Read the passage on schooling and human development and decide whether it agrees with each statement below. For each one, reply yes or no and quote the deciding words of the passage exactly.
1. Natural communities keep different age groups from interacting.
2. Cross-age tutoring seems to be much more effective than standard classroom practice.
3. The model presented implies a less radical social critique than many more directly neo-Vygotskyan models.

> _Document section_:
········

I want to conclude this theoretical discussion by
contrasting my description of the normal course of ‘becoming the village’
with the artificial educational arrangements in modern societies that claim to
facilitate this process. At the same time I will raise some troubling moral and
political questions about the ideological dimensions of our supposedly
scientific theories of human development, including language development and
language learning.
Schooling segregates students by age; natural communities insure interactions across all age groups. Within models of schooling, cross-age tutoring, whether traditionally between teacher and pupil or experimentally between substantially older and younger students, appears to be far more effective than either standard classroom practice or age-homogeneous peer study groups. If we broaden our definition of desirable outcomes from test-scores of limited real-world validity to face-valid indices of social maturity and competence, or to being able to interact successfully in non-school settings in the workplace or the community, then age-segregated schooling is a developmental disaster. If anything, it appears to infantilize students well into young adulthood. It functions as a form of academic foot-binding.
The model of multi-scale, ecosocially-mediated development I have presented here is a sort of grand generalization of the social learning theories of Vygotsky, not unlike many more directly neo-Vygotskyan models (e.g Lave and Wenger 1991, Rogoff 1990, Cole 1996). But it implies a more radical social critique. If natural intellectual and social development is supported by participation in communities with all their diversity intact, particularly their age diversity, then every homogenization of schooling environments, especially age-grading, is likely to block many natural and necessary processes of developmental input.

········

> _Record extracts_:
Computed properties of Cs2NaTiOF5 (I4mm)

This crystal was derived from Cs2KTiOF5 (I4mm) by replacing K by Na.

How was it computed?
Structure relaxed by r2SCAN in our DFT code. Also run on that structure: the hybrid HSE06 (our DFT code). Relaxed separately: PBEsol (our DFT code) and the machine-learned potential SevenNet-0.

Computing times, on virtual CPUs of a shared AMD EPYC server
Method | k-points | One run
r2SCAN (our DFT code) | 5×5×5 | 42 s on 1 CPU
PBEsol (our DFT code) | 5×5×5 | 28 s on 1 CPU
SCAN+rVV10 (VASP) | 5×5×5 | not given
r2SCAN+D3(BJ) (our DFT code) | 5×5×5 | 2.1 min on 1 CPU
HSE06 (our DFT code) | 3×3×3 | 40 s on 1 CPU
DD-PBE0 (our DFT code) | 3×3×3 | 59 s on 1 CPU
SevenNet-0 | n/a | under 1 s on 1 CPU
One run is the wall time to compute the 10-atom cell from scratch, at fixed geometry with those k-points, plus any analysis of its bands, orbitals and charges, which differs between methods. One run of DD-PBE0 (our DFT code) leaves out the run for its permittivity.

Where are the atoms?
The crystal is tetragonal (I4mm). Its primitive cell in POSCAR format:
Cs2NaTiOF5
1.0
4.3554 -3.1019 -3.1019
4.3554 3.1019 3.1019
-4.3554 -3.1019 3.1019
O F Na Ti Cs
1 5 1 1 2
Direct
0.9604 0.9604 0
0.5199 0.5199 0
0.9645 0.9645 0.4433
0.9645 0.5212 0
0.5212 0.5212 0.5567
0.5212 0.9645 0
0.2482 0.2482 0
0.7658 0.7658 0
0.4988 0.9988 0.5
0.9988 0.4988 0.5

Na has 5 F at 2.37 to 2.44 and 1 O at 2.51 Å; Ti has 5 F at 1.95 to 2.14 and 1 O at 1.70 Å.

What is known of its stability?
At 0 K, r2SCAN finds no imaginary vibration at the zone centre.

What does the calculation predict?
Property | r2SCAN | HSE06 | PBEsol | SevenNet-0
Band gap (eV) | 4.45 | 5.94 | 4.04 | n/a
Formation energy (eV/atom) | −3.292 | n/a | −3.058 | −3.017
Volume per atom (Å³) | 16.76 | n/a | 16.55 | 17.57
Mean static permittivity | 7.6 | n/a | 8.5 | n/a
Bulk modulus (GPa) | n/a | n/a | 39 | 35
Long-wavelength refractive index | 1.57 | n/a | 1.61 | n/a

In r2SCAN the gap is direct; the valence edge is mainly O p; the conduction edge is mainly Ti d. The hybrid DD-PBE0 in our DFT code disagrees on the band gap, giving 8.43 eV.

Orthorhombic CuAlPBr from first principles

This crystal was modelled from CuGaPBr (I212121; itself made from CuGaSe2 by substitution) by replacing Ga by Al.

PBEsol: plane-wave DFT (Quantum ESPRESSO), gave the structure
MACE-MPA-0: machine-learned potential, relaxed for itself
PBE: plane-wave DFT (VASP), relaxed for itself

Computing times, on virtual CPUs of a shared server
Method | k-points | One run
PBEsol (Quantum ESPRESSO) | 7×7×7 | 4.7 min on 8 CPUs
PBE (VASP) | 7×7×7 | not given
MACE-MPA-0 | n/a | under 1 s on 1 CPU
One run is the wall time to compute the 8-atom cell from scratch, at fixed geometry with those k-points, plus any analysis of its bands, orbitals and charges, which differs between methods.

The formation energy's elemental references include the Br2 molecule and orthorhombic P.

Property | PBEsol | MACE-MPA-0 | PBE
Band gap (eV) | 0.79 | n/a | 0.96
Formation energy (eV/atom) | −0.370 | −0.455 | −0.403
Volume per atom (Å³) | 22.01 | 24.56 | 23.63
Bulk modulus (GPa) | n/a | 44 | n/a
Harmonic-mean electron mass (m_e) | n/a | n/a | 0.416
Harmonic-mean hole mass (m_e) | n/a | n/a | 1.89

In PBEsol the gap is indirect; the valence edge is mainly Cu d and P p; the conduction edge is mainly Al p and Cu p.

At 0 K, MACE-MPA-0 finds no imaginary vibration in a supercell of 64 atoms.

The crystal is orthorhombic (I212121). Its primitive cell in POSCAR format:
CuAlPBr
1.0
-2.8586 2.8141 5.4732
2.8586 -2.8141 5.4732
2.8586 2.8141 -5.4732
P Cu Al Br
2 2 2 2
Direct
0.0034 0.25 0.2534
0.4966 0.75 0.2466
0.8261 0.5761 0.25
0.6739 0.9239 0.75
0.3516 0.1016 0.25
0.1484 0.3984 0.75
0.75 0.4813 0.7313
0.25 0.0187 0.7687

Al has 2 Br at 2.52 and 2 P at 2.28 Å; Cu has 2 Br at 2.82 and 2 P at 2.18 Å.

········

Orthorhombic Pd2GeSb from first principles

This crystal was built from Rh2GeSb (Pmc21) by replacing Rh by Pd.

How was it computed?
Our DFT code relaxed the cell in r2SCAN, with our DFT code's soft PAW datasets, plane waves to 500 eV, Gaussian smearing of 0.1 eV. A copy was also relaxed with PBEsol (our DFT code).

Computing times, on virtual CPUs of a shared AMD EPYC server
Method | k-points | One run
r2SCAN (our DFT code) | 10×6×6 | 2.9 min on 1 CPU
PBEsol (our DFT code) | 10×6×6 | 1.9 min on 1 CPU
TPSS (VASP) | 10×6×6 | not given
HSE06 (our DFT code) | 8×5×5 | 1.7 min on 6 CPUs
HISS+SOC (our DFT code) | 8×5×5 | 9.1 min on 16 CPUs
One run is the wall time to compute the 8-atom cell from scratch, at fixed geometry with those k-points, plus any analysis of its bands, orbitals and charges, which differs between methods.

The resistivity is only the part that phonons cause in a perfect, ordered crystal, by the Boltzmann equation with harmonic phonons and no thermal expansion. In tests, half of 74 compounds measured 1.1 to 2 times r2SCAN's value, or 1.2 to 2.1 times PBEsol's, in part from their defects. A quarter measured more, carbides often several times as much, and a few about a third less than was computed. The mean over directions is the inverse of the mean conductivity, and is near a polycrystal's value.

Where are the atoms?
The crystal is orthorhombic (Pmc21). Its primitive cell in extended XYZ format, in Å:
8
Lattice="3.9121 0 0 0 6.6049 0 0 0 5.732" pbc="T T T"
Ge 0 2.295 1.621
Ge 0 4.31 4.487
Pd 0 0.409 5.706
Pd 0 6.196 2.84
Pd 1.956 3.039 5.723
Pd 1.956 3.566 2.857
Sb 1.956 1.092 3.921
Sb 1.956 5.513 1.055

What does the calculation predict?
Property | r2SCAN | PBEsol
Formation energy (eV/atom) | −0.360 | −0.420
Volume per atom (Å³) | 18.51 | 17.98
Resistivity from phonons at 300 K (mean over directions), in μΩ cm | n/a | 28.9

········

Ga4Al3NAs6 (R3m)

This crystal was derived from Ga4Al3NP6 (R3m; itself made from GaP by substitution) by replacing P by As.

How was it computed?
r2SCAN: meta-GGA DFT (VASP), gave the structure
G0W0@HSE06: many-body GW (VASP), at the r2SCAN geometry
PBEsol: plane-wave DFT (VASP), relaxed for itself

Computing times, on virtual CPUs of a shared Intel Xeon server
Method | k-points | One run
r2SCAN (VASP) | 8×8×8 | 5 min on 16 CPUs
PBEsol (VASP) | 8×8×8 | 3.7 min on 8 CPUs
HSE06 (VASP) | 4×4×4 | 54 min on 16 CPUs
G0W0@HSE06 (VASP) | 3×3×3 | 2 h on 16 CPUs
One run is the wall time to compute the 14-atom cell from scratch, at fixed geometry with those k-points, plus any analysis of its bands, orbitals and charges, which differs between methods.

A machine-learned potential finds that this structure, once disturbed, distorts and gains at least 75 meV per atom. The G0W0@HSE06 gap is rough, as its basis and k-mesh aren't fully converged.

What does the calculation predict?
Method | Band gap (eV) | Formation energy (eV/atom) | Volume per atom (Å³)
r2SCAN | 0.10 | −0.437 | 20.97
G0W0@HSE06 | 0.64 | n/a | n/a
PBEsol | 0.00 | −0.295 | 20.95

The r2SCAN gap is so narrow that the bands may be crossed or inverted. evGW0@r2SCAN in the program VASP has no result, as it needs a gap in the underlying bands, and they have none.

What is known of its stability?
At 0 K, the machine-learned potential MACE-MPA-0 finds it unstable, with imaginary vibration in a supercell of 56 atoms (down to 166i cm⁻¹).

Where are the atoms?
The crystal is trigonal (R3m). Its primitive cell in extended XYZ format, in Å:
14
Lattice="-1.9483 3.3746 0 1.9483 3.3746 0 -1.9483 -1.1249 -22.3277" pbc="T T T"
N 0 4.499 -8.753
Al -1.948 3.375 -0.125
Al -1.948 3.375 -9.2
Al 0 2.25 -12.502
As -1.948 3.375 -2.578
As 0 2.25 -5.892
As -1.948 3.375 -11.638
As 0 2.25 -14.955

········

> _Task result_:
1. No: "natural communities insure interactions across all age groups"
2. Yes: "appears to be far more effective than either standard classroom practice or age-homogeneous peer study groups"
3. No: "But it implies a more radical social critique."